• [Selected text]
****
Re: BUG #11109: No Toast compression on JSON, JSONB columns - Mailing list pgsql-bugs

From Tom Lane
Subject Re: BUG #11109: No Toast compression on JSON, JSONB columns
Date
Msg-id 21178.1407447735@sss.pgh.pa.us
Whole thread Raw
In response to BUG #11109: No Toast compression on JSON, JSONB columns  (ljw1001@gmail.com)
List pgsql-bugs
ljw1001@gmail.com writes:
> if PG can, after compression, put an entire JSON or JSONB 'document' into
> one row/page in the toast table it does. However, if the document is too big
> to fit in one row after compression, it does no compression at all.

I can't reproduce this.

It does seem that JSONB is noticeably less compressible than the
equivalent plain-text representation, which is disappointing,
but I don't see it failing to compress at all.

I experimented with this SQL script:


create table bigjson(f1 jsonb);

-- alter table bigjson alter column f1 set storage external;

insert into bigjson values(
'{"junk":["124245etweetwet345gwtretwt43 qwrqwq qwre qwrsdflkas",
"q4535 wqrqwrqwrqw2 wrqwrqwrq32232w kswe sfasrssdfsd",
"124245etweetwet345gwtretwt43 qwrqwq qwre qw rsdflkas",
... 50000 repetitions of above two lines ...
****
What are the first two words of each SQL statement in the script shown in the mailing list message about Toast compression, counting the commented-out statement too? List them in order.
****
| Formula | Space group | System | Functional | Remark | Result |
|---|---|---|---|---|---|
| CaMn on amorphous ZrO2 | - | - | ML-DFT (r2SCAN) | a learned potential made the glass | unrelaxed work of separation 3.1 J/m² |
| RbCdAs | P213, cubic | at a temperature of 300 K | ML-DFT (r2SCAN) | - | isotopically pure lattice thermal conductivity 0.9 W/(m K) |
| Ni4Si | C2, monoclinic | - | ML-DFT (r2SCAN) | - | resistivity at 300 K 22 μΩ cm |
| amorphous As22Ge16S62 | - | - | ML-r2SCAN+rVV10 | a learned potential made the glass | formation energy -0.2 eV/atom |
| non-crystalline HfO2–Ta2O5–TiO2 (55.3 mol% HfO2, 25.8 mol% Ta2O5, 18.9 mol% TiO2) | - | - | ML-r2SCAN with HSE06's shift | a learned potential made the glass; this method failed a lab check | predicted Tauc gap 4.5 eV |
| Hf2NbCrC4 | R-3m, rhombohedral | - | ML-DFT (r2SCAN) | - | resistivity at 300 K 57 μΩ cm |
| Mg2TeS | Pmc21, orthorhombic | - | ML-HSE06 with spin-orbit coupling where it matters, averaged at 300 K, over all directions | - | mean hole mass in HSE06 0.9 mₑ |
| ZnInON | P3m1, trigonal | (11-20)-oriented surface | ML-DFT (r2SCAN) | - | surface energy 1.3 J/m2 |
| Ni3Ag | Pm-3m, cubic | Ag–Ni antisite pair, charge: 0 | ML-DFT (r2SCAN) | - | energy to exchange two nearby atoms -0.1 eV |
| SiAs3 | R-3m, rhombohedral | As_Si center | ML-DFT (r2SCAN) | further charges may be stable | transition level above valence band (+1/0) 0.6 eV |
| Bi3AsS6 | P21 | - | ML-r2SCAN+rVV10 | - | bulk modulus 28 GPa |
| Ba3LaSn4O12 | Im-3m, cubic | - | ML-DFT (r2SCAN) | - | shear modulus 90 GPa |
| film of rhombohedral Ni3Se2(10-11) on L-Mg2NF(001) | - | - | ML-r2SCAN+rVV10 with HSE06 band edges | this method failed a lab check | electron barrier 2.1 eV |
| Sc3AsSe2 | C2/m, monoclinic | (131)-oriented surface | ML-r2SCAN+rVV10 | - | work function 3.2 eV |
| SrCoN | Pnma | (011) surface | ML-DFT (r2SCAN) | - | adsorption energy of OH by r2SCAN -1.8 eV |
| B2SiO5 | P-1, triclinic | (010)-oriented surface | ML-DFT (r2SCAN) | - | ionization potential 8.1 eV |
| SrCa2V2O8 | R3, rhombohedral | - | ML-DFT (r2SCAN) | without LO-TO splitting | highest zone-center phonon 896 cm-1 |
| Ti6MnP2 | P-62m, hexagonal | - | ML-DFT (r2SCAN) | without LO-TO splitting | highest zone-center phonon 384 cm-1 |
| 1L phosphorene on a Ca2N electrode | - | - | ML-r2SCAN+rVV10 with HSE06 band edges | this method failed a lab check | electron barrier 0.3 eV |
| Na2BaZrSe4 | Pmmm | - | ML-hybrid DFT (HSE06) | - | predicted band gap 1.3 eV |
| Ag2PTeSe4 | P1, triclinic | (01-1)-oriented surface | ML-DFT (r2SCAN) | - | ionization potential 5.3 eV |
| non-crystalline Sb5Te67Se28 (at.%) | - | - | ML-r2SCAN+rVV10 | a learned potential made the glass | density 5.5 g/cm³ |
| crystalline HfMoC2 on amorphous HfO2 with 2 O/nm² between them | - | - | ML-DFT (r2SCAN) | a learned potential made the glass; this method failed a lab check | effective work function 4.2 eV |
| β-In0.5Ga1.5O3/β-Al1.5Ga0.5O3 on β-Ga2O3(010) | - | - | an ML model of a dielectric-dependent hybrid + spin-orbit coupling | this method failed a lab check | electron barrier from the first layer into the second 2.0 eV |
| non-crystalline Ge12Si27Te61 (at.%) | - | - | ML-r2SCAN+rVV10 | a learned potential made the glass | density 4.5 g/cm³ |
| ErSeF | P4/nmm, tetragonal | at a temperature of 300 K | ML-DFT (r2SCAN) | - | isotopically pure lattice thermal conductivity 4 W/(m K) |
| KGeO(AsO4) | Pna21 | (011) surface | ML-DFT (r2SCAN) | - | surface energy 0.8 J/m2 |
| Al0.6Ti0.4O1.24N0.31/SiGe3 | - | - | ML-r2SCAN with hybrid band edges | a learned potential made the glass; this method failed a lab check | electron barrier 1.1 eV |
| Y3Ni4As4 | Immm, orthorhombic | (121)-oriented surface | ML-DFT (r2SCAN) | - | surface energy 1.0 J/m2 |
| Ta4TiFe2Cu3 | P63/mmc, hexagonal | - | ML-DFT (r2SCAN) | - | predicted band gap 0.0 eV |
| PrSc5ZnGa4Ru | P-42m, tetragonal | - | ML-DFT (r2SCAN) | - | shear modulus 48 GPa |
| CuAu(101) on Sc2Si2O7(111) (thortveitite structure) | - | - | ML-r2SCAN+rVV10 with HSE06 band edges | - | electron barrier 2.5 eV |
{"compound": "scandium(III) nitride", "space_group": "Fm-3m", "system": "interstitial N", "method": "ML-HSE06", "remark": "further charges may be stable", "E(0/−) - E_VBM [eV]": 0.75}
{"compound": "tellurium(VI) oxide", "space_group": "R-3c", "system": "Sb-on-Te substitution", "method": "ML-r2SCAN with HSE06 band edges", "remark": "further charges may be stable", "E(0/−) - E_VBM [eV]": 1.08}
{"compound": "AgBiO2", "space_group": "C2221", "system": "N on Bi's site", "method": "ML-HSE06", "remark": "further charges may be stable", "E(0/−) - E_VBM [eV]": 1.28}
{"compound": "Al4SnO7", "space_group": "Pmn2_1", "system": "N-on-O substitution", "method": "ML-HSE06", "remark": "further charges may be stable", "E(0/−) - E_VBM [eV]": 1.94}
{"compound": "La5GaSe9", "space_group": "P63/mmc", "system": "V on Ga's site", "method": "ML-HSE06", "remark": "further charges may be stable", "E(0/−) - E_VBM [eV]": 1.24}
{"compound": "Tl3InSe3", "space_group": "P2_1/m", "system": "missing Tl atom", "method": "ML-r2SCAN+rVV10 with HSE06 band edges", "remark": "further charges may be stable", "E(0/−) - E_VBM [eV]": 0.00}
{"compound": "SrAs2O4", "space_group": "Fddd", "system": "missing O atom", "method": "ML-r2SCAN+rVV10 with HSE06 band edges", "remark": "further charges may be stable", "E(0/−) - E_VBM [eV]": 3.79}
{"compound": "BaZn2As2", "space_group": "Pnma", "system": "Si-on-As substitution", "method": "ML-HSE06", "remark": "further charges may be stable", "E(0/−) - E_VBM [eV]": 0.02}
{"compound": "TlNa2YSi6O15", "space_group": "Imma", "system": "missing Na atom", "method": "ML-DD-RSH-CAM", "remark": "further charges may be stable", "E(0/−) - E_VBM [eV]": 2.29}
{"compound": "Cs2GeTe2S", "space_group": "C2/m", "system": "Ge on the Te site", "method": "ML-DD-RSH-CAM", "remark": "further charges may be stable", "E(0/−) - E_VBM [eV]": 2.15}
{"compound": "CsFeMo2O8", "space_group": "P-3m1", "system": "interstitial O", "method": "ML-r2SCAN with HSE06 band edges", "remark": "further charges may be stable", "E(0/−) - E_VBM [eV]": 2.85}
{"compound": "potassium trifluoromagnesate", "space_group": "P6_3/mmc", "system": "missing F atom", "method": "ML-DD-RSH-CAM", "remark": "further charges may be stable", "E(0/−) - E_VBM [eV]": 9.34}
{"compound": "ordered Mg0.5Zn0.5Te", "space_group": "I-42d", "system": "Li-on-Zn substitution", "method": "ML-r2SCAN+rVV10 with HSE06 band edges", "remark": "further charges may be stable", "E(0/−) - E_VBM [eV]": 0.25}
{"compound": "Sr2CaP2", "space_group": "Ibam", "system": "Li on Ca's site", "method": "ML-r2SCAN+rVV10 with HSE06 band edges", "remark": "further charges may be stable", "E(0/−) - E_VBM [eV]": 0.18}
{"compound": "Si", "space_group": "P63/mmc", "system": "B on Si's site", "method": "ML-HSE06", "remark": "further charges may be stable", "E(0/−) - E_VBM [eV]": 0.04}
{"compound": "SrLaInO4", "space_group": "Pca2_1", "system": "C-on-O substitution", "method": "ML-HSE06", "remark": "further charges may be stable", "E(0/−) - E_VBM [eV]": 2.80}
{"compound": "KNb3O8", "space_group": "Cmmm", "system": "interstitial O", "method": "ML-r2SCAN with HSE06 band edges", "remark": "further charges may be stable", "E(0/−) - E_VBM [eV]": 2.22}
{"compound": "NaC6F5", "space_group": "Cmcm", "system": "O-on-F substitution", "method": "ML-HSE06", "remark": "further charges may be stable", "E(0/−) - E_VBM [eV]": 2.32}
{"compound": "MgMn3Te4", "space_group": "P-4m2", "system": "Te on the Mn site", "method": "ML-r2SCAN+rVV10 with HSE06 band edges", "remark": "further charges may be stable", "E(0/−) - E_VBM [eV]": 1.59}
{"compound": "Na2CuP", "space_group": "Pnma", "system": "Na on the P site", "method": "ML-r2SCAN with HSE06 band edges", "remark": "further charges may be stable", "E(0/−) - E_VBM [eV]": 0.96}
{"compound": "Al5As3Se3", "space_group": "Pmm2", "system": "As on Se's site", "method": "ML-DD-RSH-CAM", "remark": "further charges may be stable", "E(0/−) - E_VBM [eV]": 0.89}
{"compound": "LiSn2AlS4", "space_group": "I-42m", "system": "missing Sn atom", "method": "ML-HSE06", "remark": "further charges may be stable", "E(0/−) - E_VBM [eV]": 0.10}
{"compound": "C10H12N2O2", "space_group": "P-1", "system": "interstitial N", "method": "ML-DD-RSH-CAM", "remark": "further charges may be stable", "E(0/−) - E_VBM [eV]": 3.87}
{"compound": "Ho3Tm2Al5O15", "space_group": "P2_1/c", "system": "Fe-on-Al substitution", "method": "ML-r2SCAN with HSE06 band edges", "remark": "further charges may be stable; 4f levels left out", "E(0/−) - E_VBM [eV]": 4.35}
{"compound": "lithium tetraselenophosphate", "space_group": "Pmn2_1", "system": "missing Li atom", "method": "ML-HSE06", "remark": "further charges may be stable", "E(0/−) - E_VBM [eV]": 0.59}
{"compound": "AuAsO4", "space_group": "C2/c", "system": "Sn-on-As substitution", "method": "ML-r2SCAN with HSE06 band edges", "remark": "further charges may be stable", "E(0/−) - E_VBM [eV]": 1.58}
{"compound": "MgSnAs2", "space_group": "I-42d", "system": "Ca-on-As substitution", "method": "ML-HSE06", "remark": "further charges may be stable", "E(0/−) - E_VBM [eV]": 0.85}
{"compound": "As4ON6", "space_group": "Pnnm", "system": "missing N atom", "method": "ML-DD-RSH-CAM", "remark": "further charges may be stable", "E(0/−) - E_VBM [eV]": 2.79}
{"compound": "Al2MoO6", "space_group": "P4_2/mnm", "system": "Sb-on-Mo substitution", "method": "ML-DD-RSH-CAM", "remark": "further charges may be stable", "E(0/−) - E_VBM [eV]": 1.10}
{"compound": "germanium", "space_group": "P6_3/mmc", "system": "B on a lattice site", "method": "ML-r2SCAN with HSE06 band edges", "remark": "further charges may be stable", "E(0/−) - E_VBM [eV]": 0.02}
{"compound": "Cd2TcSnGeAs5", "space_group": "P-1", "system": "Ni-on-Sn substitution", "method": "ML-r2SCAN with HSE06 band edges", "remark": "further charges may be stable", "E(0/−) - E_VBM [eV]": 0.17}
{"compound": "RbGaCr2O8", "space_group": "C2/m", "system": "Mg-on-Ga substitution", "method": "ML-r2SCAN with HSE06 band edges", "remark": "further charges may be stable", "E(0/−) - E_VBM [eV]": 1.07}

{"formula": "ThMnSi2", "sg": "Cmcm", "xc": "ML-DFT (r2SCAN)", "formation energy [eV atom⁻¹]": -0.62}
{"formula": "Ir (iridium)", "sg": "Fm-3m", "case": "isolated Sc solute atom", "xc": "ML-DFT (r2SCAN)", "impurity solution energy relative to its pure element [eV]": -2.41}
{"formula": "Ba3SbN", "sg": "P63/mmc", "case": "Pm substitutional on Ba (Pm_Ba), growth conditions most conducive to defect formation", "xc": "ML-r²SCAN+rVV10 with HSE06 band edges", "remark": "further charges may be stable", "formation energy (EF = Eg/2) [eV]": 0.14}
{"formula": "Na3Mn9Cl15F14", "sg": "Pnna", "xc": "ML-r²SCAN+U+rVV10", "formation energy [eV atom⁻¹]": -2.09}
{"formula": "amorphous (SiO2)0.822(La2O3)0.111(SrO)0.067", "xc": "ML-r²SCAN+rVV10", "remark": "a learned potential made the glass", "Young's modulus (Y) [GPa]": 67}
{"formula": "Ba2ZnO2Cl2", "sg": "C2/m", "xc": "ML-HSEsol", "formation energy [eV atom⁻¹]": -2.49}
{"formula": "Ho5Tl2Bi2", "sg": "Cmce", "case": "(100) surface", "xc": "ML-RPBE", "E_ads(N) from RPBE [eV]": -1.75}
{"formula": "ordered Mg0.8Cd0.2Se", "sg": "I-4", "case": "temperature: 300", "xc": "ML-r²SCAN+rVV10", "average LTC at room temperature excluding isotope scattering, from r2SCAN Boltzmann transport calculations [W/m·K]": 8.0}
{"formula": "Si0.75Ge0.25/Al0.5625Ga0.4375As0.4375P0.5625 on GaAs(001)", "xc": "ML-HSE06 + spin-orbit coupling", "remark": "this method failed a lab check", "valence band offset (first layer relative to the second layer) [eV]": 0.52}
{"formula": "ordered Sn0.75Ge0.25TiO4", "sg": "P2/c", "xc": "ML-DFT (r2SCAN)", "formation energy [eV atom⁻¹]": -2.57}
{"formula": "PdBi2/ML MoTe2 contact", "xc": "ML-r²SCAN+rVV10 with HSE06 band edges", "remark": "this method failed a lab check", "n-type Schottky barrier [eV]": 0.37}
{"formula": "AgIn4GaTe8", "sg": "P-42m", "xc": "ML-r²SCAN and r²SCAN+rVV10", "ε(0)": 12.8}
{"formula": "P-421m BaS3(101) on Fd-3m Si(110), fit 2", "xc": "ML-r²SCAN+rVV10 with HSE06 band edges", "valence band offset (film relative to the substrate) [eV]": -0.83}
{"formula": "YNi2Ga2", "sg": "I4/mmm", "case": "(001) surface", "xc": "ML-DFT (r2SCAN)", "vacuum work function [eV]": 2.91}
{"formula": "La6Mg9Zn4Ga3Ag14", "sg": "Cmcm", "xc": "ML-DFT (r2SCAN)", "compression modulus [GPa]": 66}
{"formula": "Li4ZnIn2", "sg": "R3m", "xc": "ML-r²SCAN, quasi-harmonic to first order", "average linear CTE at room temperature (r2SCAN) [10⁻⁶/K]": 30.1}
{"formula": "C15H11ClHf2O", "sg": "P-1", "xc": "ML-r²SCAN+rVV10", "effective mass of electrons [m₀]": 6.7}
{"formula": "Ag2BeSiS4", "sg": "Cc", "xc": "ML-DFT (r2SCAN)", "average linear thermal expansion coefficient at room temperature [10⁻⁶/K]": 9.0}
{"formula": "Nb5Cu", "sg": "Cmmm", "case": "(010) surface", "xc": "ML-DFT (r2SCAN)", "surface energy σ [J/m^2]": 2.18}
{"formula": "Sn (100) on top of AlF3 (01−12)", "xc": "ML-r²SCAN+rVV10", "remark": "this method failed a lab check", "work of separation [J/m^2]": 0.28}
{"formula": "Mn5Si2As3S5", "sg": "P21/c", "case": "(001) surface", "xc": "ML-DFT (r2SCAN)", "surface energy σ [J/m^2]": 0.48}
{"formula": "Gd2Hf2O7 (gadolinium hafnate)", "sg": "C2/m", "xc": "ML-DFT (r2SCAN)", "remark": "without LO-TO splitting", "ω_max(Γ) [cm⁻¹]": 831}
{"formula": "a-SiO2/(Mo,Cs)Ox/a-HfO2 (Mo:Cs = 75:25 in the interlayer)", "xc": "ML-DFT (r2SCAN)", "remark": "a learned potential made the glass; this method failed a lab check; the HfO2 is largely crystalline", "change in threshold voltage [V]": -0.918}
{"formula": "Sc2Pt/Si (111) stack", "xc": "ML-DFT (r2SCAN)", "interfacial energy [J/m^2]": 0.04}
{"formula": "CrMnIrP", "sg": "F-43m", "xc": "ML-DFT (r2SCAN)", "compression modulus [GPa]": 176}
{"formula": "amorphous Si4Sb7Te28S61 (at.%)", "xc": "ML-r²SCAN+D3", "remark": "a learned potential made the glass", "formation energy per atom [eV atom⁻¹]": -0.06}
{"formula": "Ca5Ni2I4", "sg": "Pbam", "case": "(100) surface", "xc": "ML-DFT (r2SCAN)", "surface energy σ [J/m^2]": 0.24}
{"formula": "amorphous Ga4Sb11Se21S64 (at.%)", "xc": "an ML model of a learned potential", "volumetric mass density [g/cm3]": 3.15}
{"formula": "PtGeSe (010) (Pca21) deposited on Ga2O3 (100) (C2/m)", "xc": "ML-r²SCAN+rVV10", "remark": "this method failed a lab check", "work of separation [J/m^2]": 0.41}
{"formula": "Ca2Lu3N4", "sg": "C2/m", "xc": "ML-DFT (r2SCAN)", "modulus of rigidity (G) [GPa]": 72}
{"formula": "HfAg", "sg": "P4/nmm", "xc": "ML-r²SCAN, from the Fermi surface", "mean plasma energy ħω_p [eV]": 4.39}
{"formula": "V9Mo2", "sg": "C2/m", "xc": "ML-DFT (r2SCAN)", "modulus of rigidity (G) [GPa]": 41.3}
****
• [Response area]
- create table
- alter table
- insert into